UN human rights commissioner, Brian Burdekin, said global treaties needed to be backed up with national legislation Keystone

On international human rights day, Switzerland and other industrialised countries were being urged to lead by example by setting up independent humans rights bodies.

This content was published on December 11, 2001 - 08:12

Two parliamentarians on Monday presented to parliament an initiative to create a federal human rights commission in Switzerland.

The move coincided with human rights day which celebrated the 53rd anniversary of the signing of the Universal Declaration of Human Rights.

It also follows pressure from the UN, which has long urged richer nations to supplement well-intentioned international treaties with national bodies.

Speaking in Bern last week, Brian Burdekin, the chief adviser to the UN High Commissioner for Human rights, Mary Robinson, said western democracies have helped to establish international standards, but must now cement their credibility by setting an example.

Someone else's problem

"If we want to be taken seriously in the poorer countries of the world, we need to have a hard look in our own backyard," said Burdekin. "In the past, there has been a tendency for the wealthy developed democracies to see human rights as someone else's problem.

"There are human rights' violations in all countries, and these require not only the attention of government, but of an independent body with a mandate to monitor, protect and promote human rights."

In the past 20 years, Switzerland has thrown its weight behind international efforts to protect human rights, both by signing all of the most important treaties, and making human rights a key aspect of its foreign policy.

Swiss lag behind world

However, the country lags behind much of the developed world in that it has no independent human rights body at national level, and has failed to create one despite pledging to do so at the Vienna World Conference for Human Rights in 1993.

Under the present system, human rights issues are dealt with by four different federal ministries, a process, say critics, which hinders transparency, causes delays, and can lead to conflicts of interests.

Supporters of a federal human rights commission say a central body would do away with these problems.

The proposed commission would have a mandate to monitor the human rights situation in Switzerland and to ensure that the country meets international standards.

It would also investigate possible violations, and inform and educate the public, the media and government officials on human rights issues.

One Swiss parliamentarian backing the commission, Vreni Müller-Hemmi, said she was shocked to learn about the extent of human rights violations in Switzerland.

"I was shocked to learn that we have the second-highest rate of child beatings in Europe," she said. "That is not a fact that is widely known, even in political circles.
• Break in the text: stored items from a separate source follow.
carbon dioxide (space group P3121)
functional: r²SCAN+D3(BJ)-ATM
cell volume per atom: 7 Å^3/atom
experiment: CO2 (Pa-3): volume = 14.82 Å³/atom (150 K, diffraction)

lead zirconate titanate 50/50 (space group P4/mmm)
functional: WC
calculated band gap: 1.7 eV

Ga1 Ni1 Ti1 (space group P-62m)
functional: DFT (PBE)
calculated band gap: 0.0 eV

ordered Si0.5Ge0.5 (space group P3m1), under 3 GPa
functional: DFT (PBEsol)
lattice parameter a: 3.887 Å
lattice constant c: 9.511 Å
density: 4.032 g/cm3
average nearest-neighbor distance ⟨dNN⟩: 2.363 Å
min. Ge–1NN distance: 2.379 Å
longest center-to-vertex distance in the Ge coordination polyhedron: 2.426 Å

C2 Ge1 Si2 Sn1 (space group P3m1)
functional: revPBE
D(E) averaged from about 0.2 eV below to about 0.2 eV above EF: 0.302 states/eV per atom

ordered ReS0.5Se1.5, 2D form, with the lattice vectors of W2SSe3
functional: r2SCAN meta-GGA
remark: doubtful
WF: 4.4 eV

ordered Sb2Te0.75Se2.25 (space group Pm), under uniaxial strain of -0.5% in the [010] direction
functional: PBE+D3(BJ)
strain energy Es: 0.138 meV per atom
tension-positive uniaxial stress: -0.305 GPa

NaYAsBr (space group P4/mmm), -3% biaxial strain in the (001) plane
functional: optB88-vdW
lowest optical phonon frequency at Γ (imaginary shown as negative): 62.50 cm⁻¹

Many politicians are poorly informed about human rights issues."

Currently as many as 70 countries have or are in the process of implementing an independent national human rights structure following the UN model, which sets out specific guidelines to ensure the independence of the commission.

Burdekin says these are a natural progression from the international treaties already in place.

"While these treaties are tremendously important, the international standards have to be implemented at national level and across nations. Unless and until we do that, these international standards don't have a lot of meaning."